Lessons to learn in price drop

IT’S no joke — the asking price on the former school building done up by writer and political cartoonist, the late Flann O’Riain, has had its asking price chopped by more than a half.
The 1872-built national school at Ardane, Aherlow, by the foot of Galtees, has dropped to €80,000, down from €179,000 two years ago when it was put up for sale after Mr O’Riain’s passing.

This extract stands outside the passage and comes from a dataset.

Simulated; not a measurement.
{"formula": "TeO2", "space_group": "P-1", "property": "relaxed structure and formation energy", "method": {"name": "r²SCAN", "program": "our DFT code", "known_error": "On layered and molecular crystals in our tests, it missed measured formation enthalpies by 0.09 eV per atom on average, and without dispersion forces made volumes 4% too large. Its competing phases and elements may have used any of our builds. Put on one zero, their energies agreed within 0.13 meV per atom in nine of ten, but about one magnetic run in fifty ended in another state."}, "notes": ["The values with spin–orbit coupling rest on a further run, with no atom moved. All the others leave it out. In our tests on six compounds, our DFT code and VASP differed by 0.01 eV per atom on average in the coupling's effect on the formation energy.", "The hull is built from a list of measured and predicted phases of these elements, in the same method. Most of those were relaxed by a learned potential and then loosely by DFT, which in a few left the potential's cell as it was.", "A label such as Te1 counts that element's sites, in the structure's order.", "The formation energy is relative to trigonal Te and O₂ molecules.", "The gap in r²SCAN is typically 20 to 30% too narrow, by our tests."], "caution": "Some of these results are doubtful; see the notes after them.", "values": {"formation_energy_eV_per_atom": -1.031, "energy_above_hull_meV_per_atom": 27, "cohesive_energy_eV_per_atom": 3.68, "band_gap_eV": 3.11, "gap_is_direct": false, "least_direct_gap_eV": 3.18, "density_g_per_cm3": 5.6, "volume_Å3_per_atom": 15.79, "magnetic_order": "none", "formation_energy_with_spin_orbit_eV_per_atom": -1.011, "band_gap_with_spin_orbit_eV": 3.06, "least_direct_gap_with_spin_orbit_eV": 3.13, "dimensions_of_bonding": 2, "is_polar": false, "nearest_neighbours_Å": {"Te–O": 1.89}, "neighbours": {"Te1": "3 O (1 at 1.89, 1 at 1.91 and 1 at 1.93 Å) [TeO₃ trigonal pyramid]", "Te2": "4 O at 1.90 to 2.20 Å", "Te3": "5 O at 1.90 to 2.13 Å", "O1 and O5": "2 Te at 1.90 to 2.10 Å (103 to 105° apart)", "O2 and O6": "2 Te at 1.90 to 2.13 Å (130 to 133° apart)", "O3 and O4": "2 Te (1 at 1.89 to 1.91 and 1 at 2.12 to 2.20 Å) (115 to 130° apart)"}, "lowest_mixture_of_other_formulas": [{"formula": "Te4O9", "space_group": "R-3", "share_of_atoms": 0.963, "formation_energy_eV_per_atom": -1.032, "structure_is_from": "the Materials Project"}, {"formula": "Te", "share_of_atoms": 0.037}], "energy_above_that_mixture_meV_per_atom": -37}, "measured": ["Measured on TeO2 (P41212): cohesive energy 3.57 eV per atom (heats of formation).", "Measured on TeO2 (P41212): cohesive energy 241.8 kcal/mol.", "Measured on TeO2 (tetragonal 422, P41212): density 5990 kg/m³.", "Measured on TeO2 (tetragonal, P41212): density 5.99 g/cm³ (298 K, X-ray density).", "Measured on TeO2 (tetragonal 422, P41212): density 5.99 g/cm³.", "Measured on TeO2 (P41212): formation enthalpy -77.69 kcal/mol (298 K).", "Measured on TeO2 (P41212): formation enthalpy -1.115 eV per atom.", "Measured on TeO2 (P41212): formation enthalpy -77.69 kcal/mol, or -1.123 eV/atom (298 K).", "Measured on TeO2 (amorphous): optical gap 3.79 eV (bulk glass).", "Measured on TeO2 (amorphous): optical gap 3.37 eV.", "Measured on TeO2 (α, P41212): optical gap 3.75 eV.", "Measured on TeO2 (alpha-TeO2 (paratellurite), P41212): smallest direct gap 3.79 eV (powder, diffuse reflectance spectroscopy).", "Measured on TeO2 (P41212): volume 14.70 Å³/atom (diffraction).", "Measured on TeO2 (P41212): volume 14.66 Å³/atom (diffraction)."], "structure": {"cell": {"a": 5.794, "b": 7.071, "c": 7.866, "alpha": 73.79, "beta": 93.96, "gamma": 69.18}, "sites": [["Te", "2i", 0.0424, 0.4615, 0.2504], ["Te", "2i", 0.2472, 0.8218, 0.9763], ["Te", "2i", 0.3876, 0.8699, 0.4121], ["O", "2i", -0.0259, 0.8538, 0.1124], ["O", "2i", 0.0949, 0.1718, 0.2648], ["O", "2i", 0.2548, 0.497, 0.0793], ["O", "2i", 0.282, 0.4056, 0.4534], ["O", "2i", 0.3924, 0.9833, 0.6323], ["O", "2i", 0.4647, 0.8177, 0.1709]], "relaxed_in": "r²SCAN", "before_relaxation": {"source": "a calculated one from the Open Quantum Materials Database", "space_group": "P-1", "cell": {"a": 5.278, "b": 6.787, "c": 7.801, "alpha": 72.41, "beta": 89.88, "gamma": 69.08}, "sites": [["Te", "2i", 0.0169, 0.4771, 0.2335], ["Te", "2i", 0.2983, 0.8836, 0.9224], ["Te", "2i", 0.3632, 0.8565, 0.4221], ["O", "2i", 0.0152, 0.8294, 0.1296], ["O", "2i", 0.0435, 0.1584, 0.3012], ["O", "2i", 0.2667, 0.4405, 0.0592], ["O", "2i", 0.2991, 0.4249, 0.4232], ["O", "2i", 0.3663, 0.9931, 0.6249], ["O", "2i", 0.4813, 0.8945, 0.1505]]}}, "notes_on_the_results": {"notes": ["DFT reaches this structure both by itself and after a learned potential has taken the relaxation's first steps. No distortion of lower symmetry was looked for, except any that an order of spins or orbitals brings, so the crystal may be unstable against one.", "The crystal's relaxation moved far from the starting structure.", "Through its 3 O, Te1 shares corners with 3 Te (Te–O–Te 115 to 133°). Through its 4 O, Te2 shares an edge with 1 Te, and corners with 2 Te (Te–O–Te 115 to 130°). Through its 5 O, Te3 shares an edge with 1 Te, and corners with 3 Te (Te–O–Te 130 to 133°).", "The strongest bonds, judged by their lengths, form layers, and the shortest contact between those is Te–O at 2.93 Å.", "The crystal lies 27 meV per atom above another structure of this formula, a measured one (COD 1520934) in space group P2_12_12_1, whose strongest bonds, judged by their lengths, form a three-dimensional network. That structure has a formation energy of −1.057 eV per atom and 15.8 Å³ per atom, and is listed with 12 atoms in its primitive cell. On its own mesh of k-points, that structure's gap is 3.5 eV in r²SCAN.", "Another structure of this formula, a measured one (COD 1530871) in space group P4_32_12, whose strongest bonds, judged by their lengths, form a three-dimensional network, lies 26 meV per atom below the crystal.", "No moments survive from a start with parallel spins.", "The band gap is indirect, from a point near k = (−0.38, 0.39, 0.32) to a point near k = (0.11, −0.31, 0.04). The least direct gap lies at the zone-boundary point k = (0.5, 0.5, 0.5). Here k is in the reciprocal axes of the conventional cell."]}, "run_times": {"relaxation_and_ground_state": ["The learned potential PET-MAD, first guess at the structure, which DFT may not use (18 atoms): 15 s on 4 vCPUs (Intel Xeon).", "Our DFT code, r²SCAN single point, 2 runs (18 atoms, 48 k-points, spin-polarised): 9 to 13 s each on 16 vCPUs (AMD EPYC).", "Our DFT code, r²SCAN single point (18 atoms, 36 k-points): 10 s on 4 vCPUs (AMD EPYC).", "Our DFT code, r²SCAN relaxation, 4 runs (18 atoms): from 10 s (36 k-points, 6 steps) to 25 s (36 k-points, 15 steps) on 16 vCPUs (AMD EPYC), summing to 71 s.", "Our DFT code, r²SCAN single point with band energies, 3 runs (18 atoms, 36 k-points): from 8 s (bands at 30 k-points) to 16 s (bands at 156 k-points) on 16 vCPUs (AMD EPYC), summing to 39 s.", "Our DFT code, r²SCAN+SOC single point with band energies (18 atoms, 36 k-points, bands at 14 k-points): 16 s on 16 vCPUs (AMD EPYC).", "Together these used 41 vCPU-minutes."]}}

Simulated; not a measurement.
{"formula": "CsBaVS4", "space_group": "P2_1/m", "property": "relaxed structure and formation energy", "method": {"name": "r²SCAN+rVV10", "program": "dft"}, "notes": ["A learned potential took the relaxation's first steps, and DFT finished it. No distortion of lower symmetry was looked for, except any that an order of spins or orbitals brings, so the crystal may be unstable against one.", "The hull is built from a list of measured and predicted phases of these elements, in the same method. Most of those were relaxed by a learned potential and then loosely by DFT, which in a few left the potential's cell as it was.", "In our tests the cohesive energies of 22 transition metals missed by 0.4 eV per atom on average, and a compound carries its elements' errors in proportion.", "A label such as S1 counts that element's sites, in the structure's order.", "The formation energy is relative to bcc Cs, bcc Ba, bcc V and orthorhombic S₈.", "The gap in r²SCAN+rVV10 is typically 20 to 30% too narrow, by our tests."], "values": {"formation_energy_eV_per_atom": -1.658, "energy_above_hull_meV_per_atom": 10, "cohesive_energy_eV_per_atom": 4.55, "band_gap_eV": 1.76, "gap_is_direct": false, "least_direct_gap_eV": 1.88, "density_g_per_cm3": 3.62, "volume_Å3_per_atom": 29.47, "magnetic_order": "none", "dimensions_of_bonding": 3, "is_polar": false, "nearest_neighbours_Å": {"V–S": 2.13, "Ba–S": 3.14, "Cs–S": 3.51}, "neighbours": {"Cs": "10 S at 3.51 to 4.13 Å and 1 V at 4.09 Å [1 more S at 4.64 Å]", "Ba": "9 S at 3.14 to 3.50 Å", "V": "4 S (3 at 2.13 and 1 at 2.18 Å) [VS₄ tetrahedron]", "S1": "1 V at 2.18 Å, 4 Ba (1 at 3.16, 1 at 3.47 and 2 at 3.50 Å) and 1 Cs at 3.59 Å", "S2": "1 V at 2.13 Å, 1 Ba at 3.14 Å and 3 Cs (2 at 3.51 and 1 at 3.64 Å)", "S3": "1 V at 2.13 Å, 2 Ba at 3.21 and 3.39 Å and 3 Cs (1 at 3.61, 1 at 3.75 and 1 at 4.13 Å)"}, "shortest_distances_of_other_pairs_Å": {"Ba–V": 3.55}, "lowest_mixture_of_other_formulas": [{"formula": "Cs4BaV2S8", "space_group": "Ibam", "share_of_atoms": 0.536, "formation_energy_eV_per_atom": -1.563, "structure_is_by_analogy": true}, {"formula": "Ba3V2S8", "space_group": "R-3m", "share_of_atoms": 0.464, "formation_energy_eV_per_atom": -1.718, "structure_is_from": "OQMD"}], "energy_above_that_mixture_meV_per_atom": -23}, "structure": {"cell": {"a": 6.56, "b": 6.841, "c": 9.801, "beta": 110.28}, "sites": [["Cs", "2e", 0.152, 0.25, 0.4078], ["Ba", "2e", 0.2818, 0.25, 0.9752], ["V", "2e", 0.6644, 0.25, 0.7927], ["S", "2e", 0.8325, 0.25, 0.0272], ["S", "2e", 0.8886, 0.25, 0.6797], ["S", "4f", 0.5409, 0.4991, 0.2603]], "relaxed_in": "r²SCAN+rVV10", "before_relaxation": {"source": "a calculated one from the Alexandria database", "space_group": "P2_1/m", "cell": {"a": 7.101, "b": 6.902, "c": 9.754, "beta": 106.99}, "sites": [["Cs", "2e", 0.2136, 0.25, 0.4323], ["Ba", "2e", 0.2641, 0.25, 0.9573], ["V", "2e", 0.6955, 0.25, 0.8121], ["S", "2e", 0.8575, 0.25, 0.0378], ["S", "2e", 0.8921, 0.25, 0.6802], ["S", "4f", 0.4965, 0.501, 0.2327]]}}, "notes_on_the_results": {"notes": ["Through its 9 S, Ba shares faces with 2 Ba and 1 V, edges with 2 Ba and 3 V, and corners with 4 Ba. Through its 4 S, V shares a face with 1 Ba, and edges with 3 Ba. That count leaves out Cs.", "The crystal lies 10 meV per atom above another structure of this formula, one from the Materials Project in space group Pnma. That structure has a formation energy of −1.668 eV per atom and 28.9 Å³ per atom, and is listed with 28 atoms in its primitive cell. On its own mesh of k-points, that structure's gap is 1.7 eV in r²SCAN+rVV10. The Materials Project or the COD lists a sample in that space group.", "No moments survive from a start with parallel spins.", "The band gap is indirect, from the zone-boundary point k = (0.5, 0, −0.5) to a point near k = (0.11, 0, −0.21). The least direct gap lies at a point near k = (0.36, 0, −0.24). Here k is in the reciprocal axes of the conventional cell."], "on_the_method": {"known_error": "On compounds with a large volume per atom in our tests, it missed measured formation enthalpies by 0.06 eV per atom and volumes by 1.7% on average. Its competing phases and elements may have used any of our builds. Put on one zero, their energies agreed within 0.13 meV per atom in nine of ten, but about one magnetic run in fifty ended in another state."}}, "run_times": {"relaxation_and_ground_state": ["The learned potential PET-OMat, first guess at the structure, which DFT may not use (14 atoms): 9 s on 4 vCPUs (AMD EPYC).", "r²SCAN+rVV10 single point (14 atoms, 24 k-points, spin-polarised): 34 s on 4 vCPUs (Intel Xeon).", "r²SCAN+rVV10 single point (14 atoms, 96 k-points): 4 s on 16 vCPUs (AMD EPYC).", "r²SCAN+rVV10 relaxation, 2 runs (14 atoms, 24 k-points): 9 s (2 steps) and 16 s (7 steps) on 16 vCPUs (Intel Xeon).", "r²SCAN+rVV10 single point with band energies, 3 runs (14 atoms, 24 k-points): from 9 s (bands at 22 k-points) to 22 s (bands at 85 k-points) on 16 vCPUs (Intel Xeon), summing to 41 s.", "r²SCAN+rVV10 single point with band energies (14 atoms, 24 k-points, bands at 10 k-points): 16 s on 4 vCPUs (Intel Xeon).", "Together these used 23 vCPU-minutes."]}}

The creator of the 1960s television series for children Daithí Lacha (the static image cartoon ran from the station’s earliest days in 1962, up to 1969) also developed a further TV series called Rí Rá agus Ruaille Buaille, and did cartons for several publications, including Hibernia, under the pseudonym Doll. Mr O’Riain acquired this Tipperary stone-built school in the early 1990s, throwing himself into its make-over homework with gusto, keeping essential character while adding heating, a sun room room, extending and installing double glazing.
Selling agent is Tipp’s Tim Ryan of Sherry FitzGerald Ryan, who has personal links to the building as his mother attended in her own childhood; he recently took a small family group back to relive classrooms days where a few nostalgic tears were shed, he notes.
He describes the converted and extended (now 1,066 sq ft) building as a rural pied a terre or bolt-hole, yet it’s only four miles from the N24 and eight from the M8, and basically it’s at the foot of the Galtees, within a walk of the Foot bar, while the Glen of Aherlow and region is walkers’ heaven. For fliers, Cork and Shannon airports are about an hour away by car.
After a number of years dereliction before its make-over, the extended schoolhouse has been made a protected structure: it’s a single storey dwelling, with lots of exposed stone, has oil central heating, solid fuel stove in a stone fireplace, and is on a half an acre in all.
VERDICT: With such a price drop to €80k, Ardane’s old national school is a cheap lesson in natural, easy lifestyle.